* _WHAT THE TASK ASKS_:
Using the discussion of Kant's epistemology below, answer these questions.
(a) What kind of consistent geometries are said to exist?
(b) Who traditionally gets the credit for causing Kant to think?
(c) Within what context are Kant's ideas said to be consistent?

* _TEXT UNDER STUDY_:
○ ○ ○ ○
Kant's assertion that the laws (or axioms) of Newtonian physics are synthetic a priori judgments is just plain wrong. Similarly Kant's assertion that the axioms of Euclidean Geometry are true a prior synthetic judgments is also wrong. We know this since there are consistent non-Euclidean geometries.

In a word, Kant's approach has been thoroughly falsified.


Awesomelyglorious wrote:
Umm, ok, and you can see philosophy interacting with science based upon the experimental philosophy movement, however, my point is not refuted by your point. The epistemology of Kant, as ruveyn said, really seems more influenced by Hume, and traditionally Hume gets the credit for causing Kant to think.


Kant's problem was to defend Netwon's physics against Hume's scepticisms. Because Newton's physics is not anly longe our valid model of the world, Kant's epistemology is in wide areas outdated. But Kant's epistemology did not outdated because of logical flaws, but physics outed Kant. Kant's ideas are consistent within the context of scientific knowledge of his time.
○ ○ ○ ○
* _STORED DATA_:
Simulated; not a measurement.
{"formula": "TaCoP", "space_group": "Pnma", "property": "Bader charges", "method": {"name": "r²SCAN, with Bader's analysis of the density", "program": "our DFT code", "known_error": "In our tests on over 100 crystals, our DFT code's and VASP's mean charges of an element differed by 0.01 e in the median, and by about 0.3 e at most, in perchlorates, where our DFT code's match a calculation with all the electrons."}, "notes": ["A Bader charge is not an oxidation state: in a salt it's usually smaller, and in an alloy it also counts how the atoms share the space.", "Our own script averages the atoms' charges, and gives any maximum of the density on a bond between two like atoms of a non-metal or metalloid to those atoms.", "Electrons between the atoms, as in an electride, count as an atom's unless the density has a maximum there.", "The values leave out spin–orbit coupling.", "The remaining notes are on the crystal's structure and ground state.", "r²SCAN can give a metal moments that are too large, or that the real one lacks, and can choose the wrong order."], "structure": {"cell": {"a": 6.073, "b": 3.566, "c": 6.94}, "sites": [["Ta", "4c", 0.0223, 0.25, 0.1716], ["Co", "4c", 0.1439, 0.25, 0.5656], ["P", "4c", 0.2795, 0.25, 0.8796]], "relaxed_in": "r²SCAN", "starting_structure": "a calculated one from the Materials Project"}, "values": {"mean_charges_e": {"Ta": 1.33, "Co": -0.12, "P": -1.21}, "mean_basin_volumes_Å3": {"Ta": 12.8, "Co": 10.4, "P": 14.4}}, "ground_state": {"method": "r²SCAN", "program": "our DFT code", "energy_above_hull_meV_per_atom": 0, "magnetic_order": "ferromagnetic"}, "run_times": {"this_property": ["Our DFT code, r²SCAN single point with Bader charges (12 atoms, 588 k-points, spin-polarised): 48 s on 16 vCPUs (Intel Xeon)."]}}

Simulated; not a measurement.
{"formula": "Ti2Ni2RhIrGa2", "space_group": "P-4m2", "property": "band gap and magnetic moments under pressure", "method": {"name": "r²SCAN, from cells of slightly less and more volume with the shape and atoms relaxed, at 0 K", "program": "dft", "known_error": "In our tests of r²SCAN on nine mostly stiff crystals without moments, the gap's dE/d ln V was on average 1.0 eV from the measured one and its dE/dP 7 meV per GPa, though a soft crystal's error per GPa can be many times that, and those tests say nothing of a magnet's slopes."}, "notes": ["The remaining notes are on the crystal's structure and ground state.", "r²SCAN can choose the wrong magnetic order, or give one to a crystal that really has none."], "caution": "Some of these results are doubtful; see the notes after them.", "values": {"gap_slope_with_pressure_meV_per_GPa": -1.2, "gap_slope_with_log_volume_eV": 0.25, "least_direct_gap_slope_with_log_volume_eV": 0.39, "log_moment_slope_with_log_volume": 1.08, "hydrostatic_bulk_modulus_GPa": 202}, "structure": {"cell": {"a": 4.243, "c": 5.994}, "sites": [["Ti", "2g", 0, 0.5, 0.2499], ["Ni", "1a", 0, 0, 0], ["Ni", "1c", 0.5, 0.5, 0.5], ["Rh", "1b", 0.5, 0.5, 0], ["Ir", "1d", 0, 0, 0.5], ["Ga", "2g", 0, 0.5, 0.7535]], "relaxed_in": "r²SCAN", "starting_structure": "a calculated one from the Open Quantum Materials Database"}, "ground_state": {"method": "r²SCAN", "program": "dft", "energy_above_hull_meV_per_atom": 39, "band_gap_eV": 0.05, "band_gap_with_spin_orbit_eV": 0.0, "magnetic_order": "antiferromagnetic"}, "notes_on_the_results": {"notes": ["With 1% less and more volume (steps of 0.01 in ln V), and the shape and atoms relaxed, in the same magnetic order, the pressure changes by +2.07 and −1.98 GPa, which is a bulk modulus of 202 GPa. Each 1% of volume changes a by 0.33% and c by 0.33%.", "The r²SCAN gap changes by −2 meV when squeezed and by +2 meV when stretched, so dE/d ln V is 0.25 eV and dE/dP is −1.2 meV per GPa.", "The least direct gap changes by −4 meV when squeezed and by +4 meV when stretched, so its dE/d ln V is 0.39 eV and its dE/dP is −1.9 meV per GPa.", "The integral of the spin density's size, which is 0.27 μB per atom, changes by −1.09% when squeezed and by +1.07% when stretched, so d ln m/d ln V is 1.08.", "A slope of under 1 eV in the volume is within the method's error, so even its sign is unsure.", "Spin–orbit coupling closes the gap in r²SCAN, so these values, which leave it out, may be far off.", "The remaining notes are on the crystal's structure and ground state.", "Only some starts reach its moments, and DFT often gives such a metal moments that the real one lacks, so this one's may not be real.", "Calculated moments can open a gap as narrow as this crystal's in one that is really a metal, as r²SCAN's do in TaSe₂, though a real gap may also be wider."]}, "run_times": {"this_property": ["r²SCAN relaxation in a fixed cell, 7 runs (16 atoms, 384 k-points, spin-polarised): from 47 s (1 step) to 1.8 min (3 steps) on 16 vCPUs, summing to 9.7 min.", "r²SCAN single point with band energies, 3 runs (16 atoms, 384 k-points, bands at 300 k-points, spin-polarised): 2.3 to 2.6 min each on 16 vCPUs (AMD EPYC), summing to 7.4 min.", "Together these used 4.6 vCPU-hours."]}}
○ ○ ○ ○
* _EXPECTED ANSWER_:
(a) Non-Euclidean geometries.
(b) Hume.
(c) The context of scientific knowledge of his time.